Organized religion has played a huge part in the human experience and impacted history and culture in innumerable ways. Educate yourself and your child about this complex and intriguing history. This group of people believes this, this other group believes this, I believe this, or I’m not sure what I believe. These are some of the controversies, some of the strengths, here is how things have changed over time, etc. Visit different places of worship, attend different cultural and religious events, study the history, beliefs and practices of many different religions and spiritual pathways. Share your thoughts and feelings. If there are practices or beliefs that resonate with you, you can adopt them as a part of your family culture whether or not you are already affiliated with an organized religion or are drawn to join an organization. For example, certain faiths have rituals for grieving, for celebrating changes in the season, births, deaths and other milestones in life, for giving service, for expressing gratitude and hope. You can draw inspiration from these traditions, adapt them to fit you and add them to your own life if it feels right for you.
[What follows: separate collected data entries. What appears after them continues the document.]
DFT results

Zr4N4Cl3I, free-standing 2D crystal by r2SCAN -> conduction-band effective mass 0.35 mₑ
corundum-type Ga2O3 by PBE+D3 (remark: doubtful: it includes the strain energy of another functional's geometry) -> formation energy -1.89 eV per atom [observed: Ga2O3 (C2/m): formation enthalpy -1089 kJ/mol (298 K, Kubaschewski thermochemical tables)]
MgCdZn2S4 (space group P3m1) by PBEsol -> mean atomic volume 21.4 Å3/atom
InGaAl2O6 (space group R3, no. 146) by r2SCAN -> conduction-band effective mass 0.33 mₑ
HfWTi2O8 (space group Cmm2, no. 35), In substituting for Ti (site 2 of 2), 1-in-4 replacement by PBEsol -> unit-cell edge length a 6.638 Å, lattice constant b 6.744 Å, c 6.135 Å, average nearest-neighbor distance at the 6-coordinate dopant site 2.160 Å, ΔV_atom/V_atom 2.795 %
ordered Ge1.5Si1.5N4 (space group Cc, no. 9), C substituting for N (site 5 of 8), 1-in-16 replacement by PBEsol -> unit-cell edge length a 8.006 Å, lattice constant b 13.87 Å, c 5.827 Å, average nearest-neighbor distance at the 3-coordinate dopant site 1.855 Å, ΔV_atom/V_atom 1.067 %
ordered Mg0.5Zn0.5O (space group Cmmm, no. 65) by PBE -> unit-cell edge length a 7.868 Å, lattice constant b 7.890 Å, c 3.299 Å
KYF4 (space group R-3m, no. 166) by PBEsol (remark: without LO-TO splitting) -> highest Γ-point phonon frequency 448 cm⁻¹
MgAl2O4 (space group R3m), F substituting for O (site 2 of 4), 1 in 16 by LDA -> calculated maximum gap around the Fermi energy 3.797 eV, calculated E_LUMO − E_HOMO 0.000 eV
HfSiC2 (space group R3m), (11-20) surface, 5.0 Å film by GLLB-SC -> calculated lowest direct bandgap 0.812 eV
AuIn4 (space group C2/m, no. 12) by PBEsol -> unit-cell edge length a 6.165 Å, lattice constant b 3.560 Å, c 11.09 Å, D_calc 9.092 g cm⁻³, ⟨d_NN⟩ 2.926 Å, conventional unit cell angle β 100.1 degrees
Rb2B2SeS5 (space group P21, no. 4) by HSE06@PBE -> calculated band gap 3.18 eV
Ge4ZrNbTi2O16 (space group I222) by PBEsol -> mean atomic volume 11.6 Å3/atom
Au3PS3 (space group R3c, no. 161) by HSE06@PBE -> calculated band gap 2.29 eV
TaNb2N3 (space group P-6m2, no. 187), neutral vacant Ta site, 24-atom supercell, referenced to the pure elements by LAK (remark: doubtful: it includes the strain energy of another functional's geometry) -> ΔE_f 3.36 eV
InBi(100) (space group P4/nmm, no. 129), film thickness 9.8 Å by WC (remark: doubtful) -> DOS within ~0.2 eV of E_F 0.396 states/eV per atom
Li4MoCrO8 (space group Amm2, no. 38), Mg substituting for Li (site 1 of 3), 1-in-8 replacement by PBEsol -> unit-cell edge length a 6.323 Å, lattice constant b 5.845 Å, c 8.556 Å, average nearest-neighbor distance at the 4-coordinate dopant site 2.014 Å, ΔV_atom/V_atom 1.349 %
wurtzite CdTe (space group P63mc, no. 186), neutral Te-on-Cd antisite defect, Te-rich environment, 36 atoms per supercell by PBEsol (remark: doubtful: it includes the strain energy of another functional's geometry) -> ΔE_f 1.48 eV
GaSe, free-standing 2D crystal by PBE -> CBM depth below vacuum 3.79 eV
MoTe2 (space group Pa-3, no. 205) by r2SCAN -> calculated band gap 0.00 eV [observed: MoTe2 (P63/mmc): band gap 1.0 eV (single crystal, resistivity versus temperature)]
InScTe3 (space group Cm, no. 8), free-standing 2D crystal, 1 monolayer by PBE+D3(BJ) -> formation energy -0.60 eV per atom
zinc-blende Si0.5Ge0.5 by HSE06 -> calculated maximum gap around the Fermi energy 1.154 eV, calculated E_LUMO − E_HOMO 1.154 eV [observed: Si0.5Ge0.5 (alloy, amorphous): optical gap 1.43 eV (film, hydrogenated a-Si,Ge:H, about 50 at.% Ge, magnetron sputtered, Tauc plot)]
monoclinic CrCl3 by SCAN -> magnetic moment per atom 0.75 μB/atom [observed: CrCl3 (rhombohedral low-temperature phase, R-3): saturation moment per atom 0.75 μB (in a saturating field, 2 K, magnetization)]
Mg3HgSTe3(11-20) (space group P3m1, no. 156), film thickness 11.1 Å by PW91 -> CBM depth below vacuum 3.49 eV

Being part of an organized religion can provide a number of benefits, however, if you are not comfortable with any organized religions, you can seek out or even create other communal settings to provide these benefits. Some of these benefits include: a sense of community and belonging, ongoing social support and nurture, connection with people of all ages and from different walks of life, a set of rules to guide life, regular opportunities to give and receive service, repeated moments focused on feeling reverence or awe for the divine in deity, nature, and/or the human spirit, a chance to explore the meaning of birth, death and the life that occurs in between, and deeply rooted traditions. Look around and notice how these are part of organizations or groups that fit your needs and interests. Embrace any that seem to be a good fit for you and maybe even adapt them or create your own to suit you and your family.
Much of life today is busy, busy, busy. All of us, children and grownups alike, need a respite from the rushing, the pressures, the endless to do lists. Regularly stepping away from daily pressures can be refreshing and renew our energy. Creating habits of daily, weekly and seasonal traditions of renewal can enrich our lives. This can be a daily practice of a few moments of gratitude, mindfulness or yoga, formal weekly religious services, setting aside an hour or two each week for family time, annual traditions of remembrance for loved ones who have died, seasonal retreats to enjoy the quiet of the desert or the mountains. There are rich, diverse options that can work for your family. Establish a pattern through your own example of balancing periods of work and activity with rest and renewal. Talk to your kids about your own struggles to find balance and what you are learning along the way as you keep trying. Tell them what you think through the big questions of life and what gives it meaning and purpose to you. Listen as they begin to tell you of their thoughts, their questions, their experiences. Most of all, remember that you do not have to have all the answers, just a willingness to explore and learn together.